The president appeared to begin talking up his racking up four years of experience handling US domestic and foreign affairs, before shifting back to his self-described God-given talents. Perhaps that is because Joe Biden, the presumptive Democratic presidential nominee, has devoted most of his adult life in the Senate then as vice president to the very issues on which Mr Trump has been focused for just four.

Mr Biden could challenge any argument about experience even if he has not been the one to make the final call. Still, however, experience is not a reason for seeking any office. And it doesn't always resonate with voters -- see former Senator and Secretary of State Hillary Clinton's loss to Mr Trump in 2016.

'I was from Manhattan'

The president could have stopped there, probably after repeating his now-standard line about having built a rocking economy once and saying he wanted to rebuild it during a second term. Instead, he only compounded his newest problem.

"I never did this before. I never slept over in Washington. I was in Washington, I think, 17 times, all of the sudden, I'm the president of the United States. You know the story, I'm riding down Pennsylvania Avenue with our first lady and I say, 'This is great.' But I didn't know very many people in Washington, it wasn't my thing," he said.

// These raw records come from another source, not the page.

Calculated properties

wolfram (W) in Pm-3n, cubic, substitutional aluminum atom, most favorable crystallographically distinct site
functional: optB86b-vdW on r2SCAN geometries
remark: not checked against measurements
E_sol(Al) vs. bulk Al: 0.15 eV

BPSG with an atomic ratio B:P:Si = 3:2:14 (modeled as Si28B6P4O75), one HCl molecule, at the minimum-energy site of one simulation cell, centre 2.67 Å from the closest atom of the guest-free glass, closest contact H···O = 1.48 Å
functional: r2SCAN on r2SCAN+rVV10 geometries
remark: not checked against measurements; the glass is a bond-switching model; for the intact gas, which may also react with the glass
insertion energy (from the gas phase, negative when bound): -0.33 eV

amorphous SiO2 of low density, one Xe atom, at one cell's lowest site, centred 3.75 Å from the nearest atom of the undisturbed glass, closest contact Xe to O 3.76 Å
functional: PBE0-D3(BJ) on r2SCAN+rVV10 geometries
remark: not checked against measurements; the glass is a bond-switching model
insertion energy (from the gas phase, negative when bound): -0.37 eV

Ru_i in amorphous Ru50Zr50, largest-void insertion with ionic relaxation, mean of the per-site values
functional: RPBE on r2SCAN geometries
remark: not checked against measurements; a learned potential made the glass
insertion energy relative to bulk Ru: -0.06 eV
insertion energy at the transition state of the easiest hop, with respect to bulk Ru: 1.01 eV

MoSi2 in I4/mmm, Au on Si's site
functional: RPBE on r2SCAN geometries
remark: not checked against measurements; may not be converged with the cell's size
solution energy of Au relative to bulk Au and bulk Si: 2.60 eV

zirconium mononitride (ZrN) in Fm-3m, cubic, copper-for-nitrogen substitution
functional: PBEsol on r2SCAN geometries
remark: not checked against measurements
dissolution energy of Cu with bulk Cu and N2 as reference states: 5.83 eV

nickel monoaluminide (NiAl) in Pm-3m, cubic, Ar trapped at a vacancy of Ni, Ar with 8 Al and 6 Ni neighbors, including vacancy formation, chemical potentials from gaseous Ar and pure Ni
functional: r2SCAN+rVV10 on rescaled r2SCAN geometries
remark: not checked against measurements
energy of solution ΔE_sol (ZPE not included): 8.43 eV
energy of dissolution (r2SCAN ZPVE included): 8.46 eV

Cu in Fm-3m, B trapped at a vacancy, B next to 12 Cu, including the vacancy's formation, B taken from B2H6 with release of H2
functional: PBEsol on rescaled r2SCAN geometries
remark: not checked against measurements
energy of solution ΔE_sol (ZPE not included): 1.81 eV
energy of dissolution (r2SCAN ZPVE included): 1.40 eV

Ru2Al3 in I4/mmm, tetragonal, Cl trapped at a vacancy of Al, symmetry-distinct Al site of lowest energy, 4 Cl–Ru and 5 Cl–Al contacts, vacancy creation included, Cl2 gas and elemental Al as reservoirs
functional: r2SCAN meta-GGA
remark: not checked against measurements
energy of solution ΔE_sol (ZPE not included): 2.95 eV
zero-point-corrected energy of solution ΔE_sol: 2.99 eV

Pt_i in amorphous Ta50Si20N30, largest-void insertion with ionic relaxation, mean of the per-site values
functional: PBEsol on r2SCAN geometries
remark: not checked against measurements; a learned potential made the glass; the glass settled further at some sites
insertion energy relative to bulk Pt: -0.45 eV

a-SiN:H ([H] = 20 at.%, cell composition Si44N62H26), one He atom, at the minimum-energy site of one simulation cell, centre 2.69 Å from the closest atom of the guest-free glass, closest contact He···H = 2.69 Å
functional: rev-vdW-DF2 on r2SCAN+rVV10 geometries
remark: not checked against measurements; the glass is a bond-switching model
insertion energy (from the gas phase, negative when bound): -0.06 eV

Sb_i in amorphous Al2O3, in charge state +4, EF = (E_VBM + E_CBM)/2, averaged over the most favourable site per cell
functional: PBEsol on r2SCAN geometries
remark: not checked against measurements; a learned potential made the glass; charge or spin leaves the guest in some cells; an electronic state is unsure
insertion energy relative to bulk Sb: 5.50 eV
solution energy relative to a free Sb atom: 2.40 eV

TiAlN2 in I41/amd, F trapped at a vacancy of Al, F next to 1 Al and 2 Ti and 4 N, one Ti atom moved from its own site to a site of Al, including the vacancy's formation, F taken from F2 gas, removed Al referred to the pure element
functional: RPBE on rescaled r2SCAN geometries
remark: not checked against measurements
energy of solution ΔE_sol (ZPE not included): 1.74 eV
energy of dissolution (r2SCAN ZPVE included): 1.79 eV

cobalt metal (Co) in Fm-3m, cubic, boron interstitial, ferromagnetic, most stable site, B next to 6 Co, B taken from α-rhombohedral B
functional: RPBE
remark: this method missed its lab check on heats of solution
energy of solution ΔE_sol (ZPE not included): 0.32 eV

excess Al atom in BPSG with B:P:Si = 3:2:14, in charge state +2, EF = (E_VBM + E_CBM)/2, averaged over the most favourable site per cell
functional: PBEsol on r2SCAN geometries
remark: not checked against measurements; the glass is a bond-switching model; an electronic state is unsure; charge or spin leaves the guest in some cells
insertion energy relative to bulk Al: 1.29 eV
solution energy relative to a free Al atom: -2.52 eV

nickel monosilicide (NiSi) in Pnma, orthorhombic, molybdenum interstitial
functional: optB86b-vdW on r2SCAN geometries
remark: not checked against measurements; it pushes an atom of Ni off its site
E_sol(Mo) vs. bulk Mo: 2.00 eV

"I was from Manhattan, from New York. Now I know everybody. And I have great people in the administration," the president said. "You make some mistakes, like you know an idiot like Bolton, all he wanted to do is drop bombs on everybody. You don't have to drop bombs on everybody. You don't have to kill people."

Even some Trump supporters will have to question what the questionable-from-the-start hiring of a neoconservative hawk by a populist-isolationst commander in chief has to do with his second-term agenda.

Mr Trump's whiff on Thursday night only appeared to confirm what some Democrats have been saying for a few weeks: Mr Trump only wants to win, and has no plans for what he would do after potentially being inaugurated a second time.

"The speech has now lasted for about 90 minutes. Can anyone name a single policy initiative that Trump will pursue if he's elected to a second term?" former Barack Obama aide Jon Favreau tweeted Saturday night during Mr Trump's return to the campaign trail at a rally in Tulsa, Oklahoma.

It's not just Democrats, however, who sense trouble for the GOP incumbent.

"He's the president of the United States," Steve Bannon, Mr Trump's 2016 campaign chief and former White House chief strategist. "He's not a candidate. You act like [the] president of the United States. You take action like the president of the United States. You govern like you are president of the United States, you are going to be re-elected."

"We don't need rallies," Mr Bannon said during a radio interview. "We need the president, five days a week, out there doing those types of things, showing people he, as president, is the driver of action."

But Mr Trump's latest self-inflicted wound came hours before the Center for Responsive Politics, an independent group that tracks campaign donations and spending, suggested what was the president's massive campaign war chest is dwindling.

"President Donald Trump still has a cash advantage over Democratic challenger Joe Biden, but his lead is far smaller than it was just a few months ago," the center said in a statement. "Biden raised $36 million in May compared to Trump's $25 million. That's the first time Biden out-raised Trump in a single month this year. And Biden's low-key, mostly virtual campaign spent just over $11 million while Trump blew through almost all of his monthly fundraising haul."